WHAT THE EXERCISE ASKS = Starting with the line containing "0.404 states/eV per atom" and going on through the line containing "atom 3.517 μ_B", return the lines of the data below exactly, and only those.

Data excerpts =
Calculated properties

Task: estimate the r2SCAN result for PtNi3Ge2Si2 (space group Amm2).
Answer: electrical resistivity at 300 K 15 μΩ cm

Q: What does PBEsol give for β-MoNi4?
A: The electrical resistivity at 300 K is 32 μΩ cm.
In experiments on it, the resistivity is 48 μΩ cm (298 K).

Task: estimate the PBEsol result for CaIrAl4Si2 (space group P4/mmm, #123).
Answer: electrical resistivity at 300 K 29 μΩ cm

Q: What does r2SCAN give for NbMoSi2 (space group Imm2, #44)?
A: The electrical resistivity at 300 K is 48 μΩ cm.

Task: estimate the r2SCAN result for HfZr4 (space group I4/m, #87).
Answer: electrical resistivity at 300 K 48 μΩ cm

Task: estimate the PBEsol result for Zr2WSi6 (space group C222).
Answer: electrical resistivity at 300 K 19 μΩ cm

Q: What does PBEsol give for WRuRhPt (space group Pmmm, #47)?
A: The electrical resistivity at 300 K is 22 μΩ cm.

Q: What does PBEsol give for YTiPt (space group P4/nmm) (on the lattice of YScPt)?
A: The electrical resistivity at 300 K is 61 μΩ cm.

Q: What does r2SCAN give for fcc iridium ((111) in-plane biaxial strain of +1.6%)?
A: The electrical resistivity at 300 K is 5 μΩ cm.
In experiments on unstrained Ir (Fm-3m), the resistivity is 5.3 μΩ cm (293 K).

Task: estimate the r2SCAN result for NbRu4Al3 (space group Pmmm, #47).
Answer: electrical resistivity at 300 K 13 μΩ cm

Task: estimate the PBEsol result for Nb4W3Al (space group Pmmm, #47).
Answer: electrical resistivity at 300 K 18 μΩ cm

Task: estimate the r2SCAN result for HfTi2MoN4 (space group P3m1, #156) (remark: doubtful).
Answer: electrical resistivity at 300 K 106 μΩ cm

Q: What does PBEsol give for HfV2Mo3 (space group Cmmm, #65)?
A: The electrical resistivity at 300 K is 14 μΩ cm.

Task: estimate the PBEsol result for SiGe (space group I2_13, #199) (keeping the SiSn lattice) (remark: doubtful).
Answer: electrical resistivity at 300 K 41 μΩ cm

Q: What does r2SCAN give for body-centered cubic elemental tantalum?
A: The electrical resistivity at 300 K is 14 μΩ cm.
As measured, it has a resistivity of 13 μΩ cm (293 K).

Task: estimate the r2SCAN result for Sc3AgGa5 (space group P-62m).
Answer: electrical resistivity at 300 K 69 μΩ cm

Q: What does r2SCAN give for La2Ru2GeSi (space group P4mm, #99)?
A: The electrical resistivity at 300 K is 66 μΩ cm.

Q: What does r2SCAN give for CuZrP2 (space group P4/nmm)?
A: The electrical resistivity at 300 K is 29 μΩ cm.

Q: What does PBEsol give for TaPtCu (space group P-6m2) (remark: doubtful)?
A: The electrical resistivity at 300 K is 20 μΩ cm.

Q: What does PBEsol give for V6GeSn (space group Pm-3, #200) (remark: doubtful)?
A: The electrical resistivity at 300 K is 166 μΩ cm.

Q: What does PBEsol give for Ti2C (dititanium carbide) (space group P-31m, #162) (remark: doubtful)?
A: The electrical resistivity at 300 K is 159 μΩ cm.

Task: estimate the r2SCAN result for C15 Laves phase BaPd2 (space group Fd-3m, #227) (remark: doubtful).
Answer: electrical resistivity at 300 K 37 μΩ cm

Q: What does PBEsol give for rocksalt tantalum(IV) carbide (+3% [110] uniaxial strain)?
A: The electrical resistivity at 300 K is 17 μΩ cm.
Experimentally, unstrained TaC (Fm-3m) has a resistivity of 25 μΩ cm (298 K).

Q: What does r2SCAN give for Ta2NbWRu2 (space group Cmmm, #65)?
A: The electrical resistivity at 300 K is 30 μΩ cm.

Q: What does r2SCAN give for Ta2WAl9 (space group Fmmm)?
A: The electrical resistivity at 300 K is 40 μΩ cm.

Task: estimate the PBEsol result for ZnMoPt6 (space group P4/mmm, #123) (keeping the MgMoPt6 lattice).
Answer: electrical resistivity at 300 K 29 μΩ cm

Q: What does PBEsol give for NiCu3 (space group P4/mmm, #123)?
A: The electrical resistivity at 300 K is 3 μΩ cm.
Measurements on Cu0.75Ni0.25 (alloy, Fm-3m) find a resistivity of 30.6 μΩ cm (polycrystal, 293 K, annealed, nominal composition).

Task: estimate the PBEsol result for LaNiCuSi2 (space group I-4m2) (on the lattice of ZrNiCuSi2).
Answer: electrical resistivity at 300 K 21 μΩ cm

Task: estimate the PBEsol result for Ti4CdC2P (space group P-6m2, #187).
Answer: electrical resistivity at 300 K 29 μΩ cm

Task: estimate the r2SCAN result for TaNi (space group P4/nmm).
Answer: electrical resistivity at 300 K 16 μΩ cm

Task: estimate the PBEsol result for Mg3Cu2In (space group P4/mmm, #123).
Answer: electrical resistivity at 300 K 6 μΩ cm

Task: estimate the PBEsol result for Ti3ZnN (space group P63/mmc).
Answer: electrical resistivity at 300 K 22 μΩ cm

* * *

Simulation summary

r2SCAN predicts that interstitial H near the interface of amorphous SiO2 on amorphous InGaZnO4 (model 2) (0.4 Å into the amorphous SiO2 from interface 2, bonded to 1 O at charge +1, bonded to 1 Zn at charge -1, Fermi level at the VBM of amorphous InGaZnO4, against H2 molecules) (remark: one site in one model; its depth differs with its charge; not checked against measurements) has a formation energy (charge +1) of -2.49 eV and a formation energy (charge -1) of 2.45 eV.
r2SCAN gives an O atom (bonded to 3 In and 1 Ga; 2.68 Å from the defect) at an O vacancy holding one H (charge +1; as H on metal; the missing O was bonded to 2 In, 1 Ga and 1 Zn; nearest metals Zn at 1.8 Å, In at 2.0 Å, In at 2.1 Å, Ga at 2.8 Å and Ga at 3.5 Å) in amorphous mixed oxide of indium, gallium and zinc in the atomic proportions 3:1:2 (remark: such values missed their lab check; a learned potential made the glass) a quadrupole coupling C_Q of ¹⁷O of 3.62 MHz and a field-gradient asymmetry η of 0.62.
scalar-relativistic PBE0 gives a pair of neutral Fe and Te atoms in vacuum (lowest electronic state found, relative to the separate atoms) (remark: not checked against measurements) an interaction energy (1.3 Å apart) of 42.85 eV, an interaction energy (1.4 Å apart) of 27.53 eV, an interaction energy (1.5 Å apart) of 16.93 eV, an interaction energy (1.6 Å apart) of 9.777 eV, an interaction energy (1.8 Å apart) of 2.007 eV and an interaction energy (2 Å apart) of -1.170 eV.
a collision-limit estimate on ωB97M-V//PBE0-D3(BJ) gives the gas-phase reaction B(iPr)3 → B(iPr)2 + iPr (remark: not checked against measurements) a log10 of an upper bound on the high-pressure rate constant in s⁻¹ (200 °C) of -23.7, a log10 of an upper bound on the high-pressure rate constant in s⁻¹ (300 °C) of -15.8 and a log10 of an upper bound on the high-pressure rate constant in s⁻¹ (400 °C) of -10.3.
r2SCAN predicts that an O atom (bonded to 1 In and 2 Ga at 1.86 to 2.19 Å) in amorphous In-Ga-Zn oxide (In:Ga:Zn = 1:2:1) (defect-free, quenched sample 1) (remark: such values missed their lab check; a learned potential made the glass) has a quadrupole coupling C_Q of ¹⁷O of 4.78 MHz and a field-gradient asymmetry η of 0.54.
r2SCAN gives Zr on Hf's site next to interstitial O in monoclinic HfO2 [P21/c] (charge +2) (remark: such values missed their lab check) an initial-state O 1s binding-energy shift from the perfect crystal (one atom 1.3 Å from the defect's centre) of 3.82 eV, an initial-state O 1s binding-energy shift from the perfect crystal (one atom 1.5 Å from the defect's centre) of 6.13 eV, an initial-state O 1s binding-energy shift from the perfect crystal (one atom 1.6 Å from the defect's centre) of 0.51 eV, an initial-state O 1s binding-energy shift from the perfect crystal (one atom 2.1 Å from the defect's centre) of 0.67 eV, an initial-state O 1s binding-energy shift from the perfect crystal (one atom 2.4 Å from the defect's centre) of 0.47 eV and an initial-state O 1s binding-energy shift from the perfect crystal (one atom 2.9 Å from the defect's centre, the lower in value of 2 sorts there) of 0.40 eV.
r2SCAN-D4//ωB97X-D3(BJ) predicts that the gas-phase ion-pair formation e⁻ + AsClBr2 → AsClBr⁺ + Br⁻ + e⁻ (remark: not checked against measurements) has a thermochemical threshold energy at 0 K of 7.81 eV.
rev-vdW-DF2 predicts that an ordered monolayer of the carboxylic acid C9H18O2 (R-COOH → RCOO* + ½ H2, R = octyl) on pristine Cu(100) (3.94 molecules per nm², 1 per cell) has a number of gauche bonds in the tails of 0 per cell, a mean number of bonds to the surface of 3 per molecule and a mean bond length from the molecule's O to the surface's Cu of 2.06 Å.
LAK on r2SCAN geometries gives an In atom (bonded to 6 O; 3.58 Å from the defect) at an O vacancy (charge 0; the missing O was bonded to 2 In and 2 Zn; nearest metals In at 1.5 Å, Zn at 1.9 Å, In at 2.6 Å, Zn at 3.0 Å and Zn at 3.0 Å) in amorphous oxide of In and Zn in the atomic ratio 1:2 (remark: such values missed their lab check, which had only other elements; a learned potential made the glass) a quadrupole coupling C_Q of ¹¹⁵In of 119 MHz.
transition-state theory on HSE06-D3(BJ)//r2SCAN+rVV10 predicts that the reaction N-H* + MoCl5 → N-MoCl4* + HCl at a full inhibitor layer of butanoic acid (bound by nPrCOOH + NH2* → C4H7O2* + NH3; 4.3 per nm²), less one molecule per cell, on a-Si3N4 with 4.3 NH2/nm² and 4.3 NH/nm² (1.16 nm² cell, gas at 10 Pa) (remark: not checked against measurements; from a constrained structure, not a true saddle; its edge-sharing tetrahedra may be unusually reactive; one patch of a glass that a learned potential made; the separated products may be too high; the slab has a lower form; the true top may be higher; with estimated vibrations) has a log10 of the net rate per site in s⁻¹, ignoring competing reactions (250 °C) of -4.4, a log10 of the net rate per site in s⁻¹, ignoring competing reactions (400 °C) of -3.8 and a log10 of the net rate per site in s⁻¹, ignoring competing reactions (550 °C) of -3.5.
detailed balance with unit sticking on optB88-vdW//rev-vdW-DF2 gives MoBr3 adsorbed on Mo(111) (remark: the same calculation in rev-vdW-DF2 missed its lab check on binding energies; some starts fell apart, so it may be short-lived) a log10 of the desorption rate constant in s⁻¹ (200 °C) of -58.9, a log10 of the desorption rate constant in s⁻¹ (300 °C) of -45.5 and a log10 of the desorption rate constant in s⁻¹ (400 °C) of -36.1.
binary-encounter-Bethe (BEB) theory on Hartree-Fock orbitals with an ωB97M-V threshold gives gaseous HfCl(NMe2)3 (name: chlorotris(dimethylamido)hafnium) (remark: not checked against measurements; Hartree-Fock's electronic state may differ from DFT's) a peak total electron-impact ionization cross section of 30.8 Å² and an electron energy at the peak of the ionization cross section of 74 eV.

---

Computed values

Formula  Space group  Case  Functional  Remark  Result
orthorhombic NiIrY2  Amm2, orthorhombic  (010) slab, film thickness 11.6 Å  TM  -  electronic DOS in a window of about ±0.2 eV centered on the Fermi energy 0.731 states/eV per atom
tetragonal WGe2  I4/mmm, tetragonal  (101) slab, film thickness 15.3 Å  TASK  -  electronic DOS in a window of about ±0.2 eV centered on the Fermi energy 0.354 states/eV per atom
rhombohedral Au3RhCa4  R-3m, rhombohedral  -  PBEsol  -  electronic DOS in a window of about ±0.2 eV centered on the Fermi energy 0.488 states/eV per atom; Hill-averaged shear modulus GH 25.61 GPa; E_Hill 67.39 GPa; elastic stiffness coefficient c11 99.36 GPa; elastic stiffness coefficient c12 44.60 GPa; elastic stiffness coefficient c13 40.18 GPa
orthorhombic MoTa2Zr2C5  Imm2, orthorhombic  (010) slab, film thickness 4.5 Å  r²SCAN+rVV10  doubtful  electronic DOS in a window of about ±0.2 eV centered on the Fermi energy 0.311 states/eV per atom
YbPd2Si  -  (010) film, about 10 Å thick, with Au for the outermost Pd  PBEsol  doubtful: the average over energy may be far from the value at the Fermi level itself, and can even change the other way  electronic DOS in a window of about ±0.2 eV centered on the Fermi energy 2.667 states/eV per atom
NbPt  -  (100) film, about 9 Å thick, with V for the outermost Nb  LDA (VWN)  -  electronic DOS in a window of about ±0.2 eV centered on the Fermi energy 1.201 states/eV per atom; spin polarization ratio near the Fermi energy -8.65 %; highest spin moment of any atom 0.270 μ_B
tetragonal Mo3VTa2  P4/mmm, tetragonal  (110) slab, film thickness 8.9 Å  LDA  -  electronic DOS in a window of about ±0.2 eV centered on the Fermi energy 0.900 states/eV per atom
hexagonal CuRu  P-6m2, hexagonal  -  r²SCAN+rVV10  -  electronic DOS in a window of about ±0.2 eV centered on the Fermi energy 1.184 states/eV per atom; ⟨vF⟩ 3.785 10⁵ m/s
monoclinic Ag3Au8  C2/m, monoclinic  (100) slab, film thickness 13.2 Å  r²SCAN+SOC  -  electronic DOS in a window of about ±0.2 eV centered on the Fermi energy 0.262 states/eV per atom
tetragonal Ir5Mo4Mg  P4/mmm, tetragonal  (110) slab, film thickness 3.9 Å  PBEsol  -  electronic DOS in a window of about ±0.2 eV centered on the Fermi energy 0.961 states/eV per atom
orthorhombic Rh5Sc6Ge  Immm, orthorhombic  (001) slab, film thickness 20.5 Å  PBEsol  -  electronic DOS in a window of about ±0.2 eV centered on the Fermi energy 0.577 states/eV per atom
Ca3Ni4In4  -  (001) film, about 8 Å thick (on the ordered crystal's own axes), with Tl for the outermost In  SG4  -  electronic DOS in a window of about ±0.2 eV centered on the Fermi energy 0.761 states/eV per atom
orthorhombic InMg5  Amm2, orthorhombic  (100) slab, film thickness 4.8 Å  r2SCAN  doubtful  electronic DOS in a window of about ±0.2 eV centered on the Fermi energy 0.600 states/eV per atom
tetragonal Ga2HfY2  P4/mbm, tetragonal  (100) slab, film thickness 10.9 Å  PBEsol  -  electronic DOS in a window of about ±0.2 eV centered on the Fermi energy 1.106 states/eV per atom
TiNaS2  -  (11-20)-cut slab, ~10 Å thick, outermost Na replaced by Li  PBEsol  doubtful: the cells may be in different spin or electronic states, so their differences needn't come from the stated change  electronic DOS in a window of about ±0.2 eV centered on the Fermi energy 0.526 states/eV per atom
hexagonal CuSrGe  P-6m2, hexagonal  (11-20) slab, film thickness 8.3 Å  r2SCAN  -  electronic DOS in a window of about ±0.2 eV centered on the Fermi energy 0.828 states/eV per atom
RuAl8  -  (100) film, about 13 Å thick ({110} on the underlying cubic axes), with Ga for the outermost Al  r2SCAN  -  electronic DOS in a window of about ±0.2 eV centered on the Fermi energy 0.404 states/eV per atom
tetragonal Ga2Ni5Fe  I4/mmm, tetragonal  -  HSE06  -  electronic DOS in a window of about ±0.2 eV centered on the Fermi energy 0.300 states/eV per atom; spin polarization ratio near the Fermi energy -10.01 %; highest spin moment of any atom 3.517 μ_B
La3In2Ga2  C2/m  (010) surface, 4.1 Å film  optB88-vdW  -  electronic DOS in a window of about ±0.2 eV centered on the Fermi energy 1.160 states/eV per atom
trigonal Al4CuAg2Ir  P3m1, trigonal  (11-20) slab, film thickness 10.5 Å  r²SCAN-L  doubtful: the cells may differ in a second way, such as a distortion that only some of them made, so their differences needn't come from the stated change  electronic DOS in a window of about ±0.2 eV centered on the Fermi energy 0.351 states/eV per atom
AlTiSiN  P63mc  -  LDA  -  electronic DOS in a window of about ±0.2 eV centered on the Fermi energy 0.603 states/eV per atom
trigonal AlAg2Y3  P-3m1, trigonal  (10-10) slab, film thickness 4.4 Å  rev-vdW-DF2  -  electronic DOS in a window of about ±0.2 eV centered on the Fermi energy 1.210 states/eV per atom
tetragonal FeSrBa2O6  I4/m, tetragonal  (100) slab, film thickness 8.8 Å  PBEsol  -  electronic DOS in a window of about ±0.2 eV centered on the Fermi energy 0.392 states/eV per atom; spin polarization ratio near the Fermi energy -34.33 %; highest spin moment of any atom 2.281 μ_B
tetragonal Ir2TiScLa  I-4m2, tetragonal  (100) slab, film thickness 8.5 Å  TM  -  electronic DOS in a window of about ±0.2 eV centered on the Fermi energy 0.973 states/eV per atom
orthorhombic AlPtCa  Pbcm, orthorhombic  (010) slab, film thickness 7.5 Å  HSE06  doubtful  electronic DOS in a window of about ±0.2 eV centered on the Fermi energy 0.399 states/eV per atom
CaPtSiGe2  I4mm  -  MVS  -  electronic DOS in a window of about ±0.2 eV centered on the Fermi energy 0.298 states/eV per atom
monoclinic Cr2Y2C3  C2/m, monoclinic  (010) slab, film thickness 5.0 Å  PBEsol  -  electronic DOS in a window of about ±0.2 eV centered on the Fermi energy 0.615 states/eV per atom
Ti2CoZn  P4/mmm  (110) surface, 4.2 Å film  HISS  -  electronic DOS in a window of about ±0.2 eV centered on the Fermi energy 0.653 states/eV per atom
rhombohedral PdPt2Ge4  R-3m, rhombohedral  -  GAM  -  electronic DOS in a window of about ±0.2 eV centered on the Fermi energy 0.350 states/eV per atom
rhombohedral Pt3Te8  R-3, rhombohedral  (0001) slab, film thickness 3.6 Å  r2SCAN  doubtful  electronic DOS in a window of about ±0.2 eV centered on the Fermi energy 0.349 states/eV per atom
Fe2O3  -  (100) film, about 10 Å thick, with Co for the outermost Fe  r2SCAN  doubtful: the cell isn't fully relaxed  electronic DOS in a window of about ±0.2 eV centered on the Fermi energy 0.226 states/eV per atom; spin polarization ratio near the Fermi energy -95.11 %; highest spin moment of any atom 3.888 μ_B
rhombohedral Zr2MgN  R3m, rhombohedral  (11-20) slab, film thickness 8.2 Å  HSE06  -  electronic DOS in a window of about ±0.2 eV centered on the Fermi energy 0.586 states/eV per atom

REPLY =
RuAl8  -  (100) film, about 13 Å thick ({110} on the underlying cubic axes), with Ga for the outermost Al  r2SCAN  -  electronic DOS in a window of about ±0.2 eV centered on the Fermi energy 0.404 states/eV per atom
tetragonal Ga2Ni5Fe  I4/mmm, tetragonal  -  HSE06  -  electronic DOS in a window of about ±0.2 eV centered on the Fermi energy 0.300 states/eV per atom; spin polarization ratio near the Fermi energy -10.01 %; highest spin moment of any atom 3.517 μ_B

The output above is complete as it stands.